A Century of Capital Controversy: Scarcity, Production, Equilibrium and Time from Böhm Bawerk to Bliss
Capital theory is a subject infamous for the continuous recurrence of controversy. The Cambridge controversies were the last of three great capital theory controversies of the twentieth century. Earlier controversies transpired at the turn of the century between Eugene von Böhm-Bawerk, J.B. Clark, Irving Fisher, and Thorstein Veblen, and then in the 1930s between Frank Knight, Friedrich von Hayek and Nicholas Kaldor. In the midst of the Cambridge controversies, Robert Solow, noting similarities with the earlier controversies, wrote that "when a theoretical question remains debatable after 80 years there is a presumption that the question is badly posed - or very deep indeed." Solow defended the "badly posed" answer and today's dominant assessment of the controversies is similarly dismissive.

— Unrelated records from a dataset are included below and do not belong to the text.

DFT results

gamma TiAl by PBEsol + Boltzmann transport (remark: the same calculation in r2SCAN missed its lab check) => ρa(373 K), phonon-limited 20.9 μΩ cm, phonon-limited electrical resistivity along c at 373 K 37.5 μΩ cm, average electrical resistivity over crystal directions at 373 K, phonon scattering only 24.5 μΩ cm
HfSiO4 (I4_1/amd), pair made of a N substitutional on O and a H interstitial defect, charge -1, spin 1/2, about C1 symmetry, nucleus: O with 1 Si at 1.60 Å and 2 Hf at 2.18 to 2.22 Å, 2.18 Å from the atom with the most spin by DD-PBE0 on HSE06 geometries (remark: this charge is never the stable one) => ¹⁷O isotropic hyperfine coupling constant 7.32 MHz, anisotropic ¹⁷O hyperfine coupling constant b (A∥ = a + 2b) -1.87 MHz, N↑ − N↓ in the atom's Voronoi cell 0.045 electrons
Ni2Si (Pnma), interstitial P by r2SCAN meta-GGA (remark: not checked against measurements; a host atom left its site as it relaxed) => defect formation energy relative to the lowest-energy P site at the Ni-rich limit where a native defect becomes spontaneous 4.90 eV, defect formation energy relative to the lowest-energy P site at the Si-rich limit where a native defect becomes spontaneous 2.66 eV, formation energy relative to the most stable P site, at the midpoint of the chemical potential range 3.78 eV
C (Fd-3m), Ge on C's site next to O on C's site, charge 0, atom: C with 3 C at 1.48 to 1.57 Å and 1 Ge at 2.27 Å, 2.2 Å from the defect by HSE06 ΔSCF on r²SCAN geometries (remark: such values missed their lab check) => C 1s core-level binding energy shift from the defect-free crystal -2.62 eV
the aqueous cleavage of the Si-C bond of Si(CH2SiH3)2(OH)-CH2SiH3 (a cluster model of SiC or SiCO) by HF, 3 further explicit waters, etchant at 1 mol/L, dissociative path by ωB97M-V/SMD//B3LYP-D4 (remark: this method missed its lab check) => overall free-energy barrier ΔG‡ (25 °C, largest climb from the reactants or any earlier minimum) 149.3 kJ/mol, log10 k (Eyring, per bond, k in s⁻¹, 25 °C, 1 M etchant) -13.4, log10 of the dilute-limit bimolecular TST rate constant per bond in M⁻¹ s⁻¹ at 25 °C -13.4
P6₃mc phase of GaN with 1.39% of its gallium atoms replaced by cadmium (6.1×10²⁰ cm⁻³), without spin-orbit coupling, periodic arrangement of neutral dopant atoms, undoped bulk r2SCAN cell dimensions by r2SCAN meta-GGA (remark: not checked against measurements; its carriers are neither clearly free nor bound) => conduction-band shift ΔEc relative to the undoped crystal, aligned at the host cores 0.022 eV, remaining spectral weight at the bottom of the conduction band 100 %, Cd-projected weight of the conduction-band edge 0.7 %, CBM spin splitting (minority − majority) 0.006 eV
NiAl (Pm-3m), C interstitial defect, most stable site, C taken from diamond by r²SCAN+rVV10 on rescaled r²SCAN geometries (remark: not checked against measurements) => dissolution energy neglecting zero-point vibrations 3.15 eV
the aqueous conversion of [MnF(H2O)5]⁺ (octahedral, sextet) to [MnF(H2O)4]⁺ (trigonal bipyramidal, sextet), balanced by liquid water by r²SCAN-D4/SMD//B3LYP-D4 with no outer waters (remark: not checked against measurements) => standard free energy change ΔG° at 25 °C 10.5 kJ/mol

In providing the first detailed histories of the earlier controversies, my research agenda challenges the dominant assessment and instead argues that the questions posed in the Cambridge, as well as the two previous capital theory controversies, remain unresolved and are "very deep indeed." Christopher Bliss is exactly right when, in concluding his 1975 book views "the theory of capital not as some quite separate section of economic theory, only tenuously related to the rest, but rather as an extension of equilibrium theory and production theory to take into account the role of time."

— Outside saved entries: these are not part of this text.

First-principles data

With r2SCAN+rVV10, we obtain for C13H14F2N6O2 (space group P-1) a mean Bader charge (C) of 0.51 e, a mean Bader charge (H) of 0.22 e, a mean Bader charge (O) of -1.24 e, a mean Bader charge (N) of -0.97 e and a mean Bader charge (F) of -0.69 e.
Calculations on CsAs2S4 (space group P-1) with r2SCAN+rVV10 yield an electron mass (at 7° from b) of 0.42 m_e, an electron mass (at 10° from c) of 1.9 m_e and an electron mass (at 5° from the normal to the bc plane) of 2.4 m_e.
With DFT-r2SCAN, we obtain for HfTaGa6 (space group P4/mmm) an elastic constant (C11) of 241 GPa, an elastic constant (C12) of 101 GPa, an elastic constant (C13) of 56.1 GPa, an elastic constant (C33) of 246 GPa, an elastic constant (C44) of 90.1 GPa and an elastic constant (C66) of 130 GPa.
With DFT-r2SCAN, we obtain for Ba2CaMg9 (space group R-3m) an absorption of a small sphere in water (400 to 700 nm) of 22 μm²/μm³ and an absorption of a small sphere in water (700 to 1350 nm) of 4.5 μm²/μm³.
With r2SCAN+rVV10, we obtain for Tl2ReCl6 (space group Fm-3m) a formation energy of -1.16 eV/atom.
Calculations on TaNi6Zn (space group P4/mmm) with DFT-r2SCAN yield a field gradient Vzz (Ta) of 1.92 ×10²¹ V/m², a field gradient's asymmetry (Ta) of 0.00, a quadrupole coupling size (Ta) of 147 MHz, a highest NQR line (Ta) of 31.5 MHz, a field gradient Vzz (Zn) of 0.59 ×10²¹ V/m² and a field gradient's asymmetry (Zn) of 0.00.
With DFT-HSE06, we obtain for KHPO3F (space group P21) a theoretical band gap of 7.18 eV.
With DFT-r2SCAN, we obtain for Mn2Pd8Sb (space group C2/m) a volume of 15.4 Å³/atom.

The main theoretical contribution of my historical research is to uncover and unify the major issues that were at stake in the century of capital controversy -- questions of integrating production into the scarcity theory of value, the limitations of equilibrium tools, the lack of robustness of the heuristically powerful insights of one-commodity models, and differing visions of economics with conflicting explanations (and ethical justifications) of the return to capital. These questions and issues are relevant to modern economists not merely because they are unresolved, but because they concern the limitations of current theoretical models as well as connections between ideology and "positive" economics that are much closer than most care to admit.
These deep issues will never be definitively resolved – economists will not reach agreement on the theory of capital. Economics as a discipline will be better off, though, by understanding and explicitly facing the issues rather than dismissing them as long dead and buried. While many key Cambridge, England combatants in the last controversy stopped asking questions because they died, the questions and issues have not been resolved, only buried deeper. When economists decide to delve again, I predict controversies over these questions will resurface, just as they did time and again in the 80 years prior to the Cambridge controversies.